To be honest, I can't imagine how anyone could say "I'm weak" and then stay that way. If you know that about yourself, why not fight it, why not develop your character? Their answer has always been: "Because it's much easier not to!" This reply leaves me feeling rather discouraged. Easy? Does that mean a life of deceit and laziness is easy too? Oh no, that can't be true. It can't be true that people are so readily tempted by ease. . . And money.
I've given a lot of thought to what my answer should be, to how I should get Peter to believe in himself and, most of all, to change himself for the better. I don't know whether I'm on the right track. I've often imagined how nice it would be if someone were to confide everything to me. But now that it's reached that point, I realize how difficult it is to put yourself in someone else's shoes and find the right answer. Especially since "easy" and "money" are new and completely alien concepts to me. Peter's beginning to lean on me and I don't want that, not under any circumstances. It's hard enough standing on your own two feet, but when you also have to remain true to your character and soul, it's harder still. I've been drifting around at sea, have spent days searching for an effective antidote to that terrible word "easy". How can I make it clear to him that, while it may seem easy and wonderful, it will drag him down to the depths, to a place where he'll no longer find friends, support or beauty, so far down that he may never rise to the surface again?
We're all alive, but we don't know why or what for; we're all searching for happiness;we're all leading lives that are different and yet the same. We three have been raised in good families, we have the opportunity to get an education and make something of ourselves. We have many reasons to hope for great happiness, but. . . We have to earn it. And that's something you can't achieve by taking the easy way out. Earning happiness means doing good and working, not speculating and being lazy. Laziness may look inviting, but only work gives you true satisfaction. I can't understand people who don't like to work, but that isn't Peter's problem either. He just doesn't have a goal, plus he thinks he's too stupid and inferior to ever achieve anything. Poor boy, he's never known how it feels to make someone else happy, and I'm afraid I can't teach him.

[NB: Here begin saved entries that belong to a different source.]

Simulation summary

Co2Pd2GaSb (space group P-6m2) by MACE-MPA-0 (machine-learned potential) → formation energy -0.18 eV/atom
CuZnAs (space group P6_3mc), -4.5% isotropic strain within the (11-20) plane by PBEsol → volume 16.6 Å³/atom
CsRb3P2Br10 (space group Pmm2) by LDA → volume 32.8 Å³/atom
Cs2LiNF6 (space group Fm-3m) by r2SCAN → volume 15.0 Å³/atom
MnCo2Ge (space group Fm-3m), -1.6% biaxial strain in the (001) plane by HSE06 → calculated band gap 0.00 eV [measured: unstrained MnCo2Ge (L21 Heusler, Fm-3m): band gap = 0 eV (metallic, no gap)]
Ca4Zn2N2BiSb (space group P4/mmm) by MACE-MPA-0 (machine-learned potential) → bulk modulus 57 GPa
SiI3F (space group Pnma), pressure: 4.5 GPa by rVV10 → volume 29.2 Å³/atom
Mn2Fe3Co5 (space group P4/mmm), pressure: 12 GPa by MACE-MPA-0 (machine-learned potential) → volume 10.4 Å³/atom
K2Li4SbAs (space group Pmm2), +1.5% isotropic strain within the (001) plane by MACE-MPA-0 (machine-learned potential) → energy relative to the unstrained cell 1.882 meV/atom, mean in-plane stress, positive in tension 0.771 GPa
GaInB6N8 (space group Pmm2), pressure: 1 GPa by rev-vdW-DF2 → volume 10.2 Å³/atom
SrMgO4 (space group C2), +1.5% isotropic strain within the (100) plane by AM05 → electron effective mass 1.42 m_e
Co2HfZr2S8 (space group C2/m), on the lattice of Mn2HfZr2S8 by PBEsol → density of states within about 0.4 eV of the Fermi level 0.617 states/eV per atom, spin polarisation near the Fermi level -27.88 %, largest spin moment on one atom 1.052 μB
NaMg2AlSeS3 (space group Cm), +2% biaxial strain in the (010) plane, other dimensions held by GLLB-SC → electron effective mass 0.31 m_e
BaSrCo4O8 (space group P-3) by BLYP → magnetic moment 0.00 μB/atom
Ti6C5S (space group C2/m), at 3 GPa by CHGNet 0.3.0 (machine-learned potential) → volume 10.9 Å³/atom
CdZn7 (space group Fm-3m) by GAM (remark: without LO-TO splitting) → highest zone-center phonon 200 cm-1
PtCo3 (space group Pm-3m), -0.8% biaxial strain in the (110) plane by TM → density of states within about 0.2 eV of the Fermi level 1.071 states/eV per atom, mean Fermi velocity 3.113 10⁵ m/s, spin polarisation near the Fermi level -68.49 %, largest spin moment on one atom 1.790 μB
ZrMnGaC (space group P-6m2) by PBEsol → volume 13.5 Å³/atom
BaSrCa2Zn4Sn4 (space group C2/m) by BEEF-vdW (remark: doubtful) → density of states within about 0.4 eV of the Fermi level 0.269 states/eV per atom
Ru2NiRhAl2 (space group P4mm), pressure: 5 GPa by r2SCAN → density of states within about 0.4 eV of the Fermi level 0.804 states/eV per atom
VCd (space group P2_1/m) by r2SCAN → spin polarisation near the Fermi level -8.39 %, largest spin moment on one atom 0.430 μB
NpB2C (space group R-3m) by r2SCAN → magnetic moment 0.79 μB/atom
CaLaAuGa (space group F-43m) by PBEsol → density of states within about 0.2 eV of the Fermi level 0.635 states/eV per atom, mean Fermi velocity 4.813 10⁵ m/s, shear modulus (Hill average) 24.35 GPa, Young's modulus (Hill average) 64.40 GPa, elastic constant C11 81.03 GPa, elastic constant C12 50.17 GPa
V4C2InSn (space group P-6m2), in the V4C2SnGe lattice by MACE-MPA-0 (machine-learned potential) → elastic constant C44 94.34 GPa, Poisson's ratio (Hill average) 0.310, longitudinal speed of sound in a polycrystal 6.735 km/s, transverse speed of sound in a polycrystal 3.533 km/s, elastic Debye temperature 503.6 K
copper cyanide (space group P6mm), biaxially strained by +2.4% in the (11-20) plane, cell otherwise fixed by BLYP (remark: doubtful: it relaxed to a cell whose proportions differ from the given one's by over 8%) → hole mass (harmonic mean over directions) 3.382 m_e, energy relative to the unstrained cell 16.77 meV/atom, mean in-plane stress, positive in tension 5.291 GPa
CoRh6Au (space group P4/mmm) by HISS (remark: not the ground state) → density of states within about 0.4 eV of the Fermi level 0.739 states/eV per atom, spin polarisation near the Fermi level -4.25 %, largest spin moment on one atom 2.575 μB
La3BiSe2 (space group P-3m1), pressure: 1 GPa by HSE06 → calculated band gap 0.00 eV
SrAg3Al2 (space group P6/mmm), +1.5% uniaxial strain along [0001] by MACE-MPA-0 (machine-learned potential) → volume 21.5 Å³/atom
CaB2O3F2 (space group P31m) by r2SCAN → formation energy -3.16 eV/atom
C9H5N (space group P-1), +0.75% biaxial strain in the (001) plane by non-SCC DFTB+LJ (tight binding) → calculated smallest direct gap 3.946 eV
Tl2NbBr6 (space group C2/m) by r2SCAN → formation energy -1.15 eV/atom
TaMnAu6 (space group C2/m) by LDA → density of states within about 0.2 eV of the Fermi level 0.506 states/eV per atom, spin polarisation near the Fermi level -24.15 %, largest spin moment on one atom 3.867 μB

He isn't religious, scoffs at Jesus Christ and takes the Lord's name in vain, and though I'm not Orthodox either, it hurts me every time to see him so lonely, so scornful, so wretched. People who are religious should be glad, since not everyone is blessed with the abilityto believe in a higher order. You don't even have to live in fear of eternal punishment; the concepts of purgatory, heaven and hell are difficult for many people to accept, yet religion itself, any religion, keeps a person on the right path. Not the fear of God, but upholding your own sense of honor and obeying your own conscience. How noble and good everyone could be if, at the end of each day, they were to review their own behavior and weigh up the rights and wrongs. They would automatically try to do better at the start of each new day and, after a while, would certainly accomplish a great deal. Everyone is welcome to this prescription; it costs nothing and is definitely useful. Those who don't know will have to find out by experience that "a quiet conscience gives you strength!"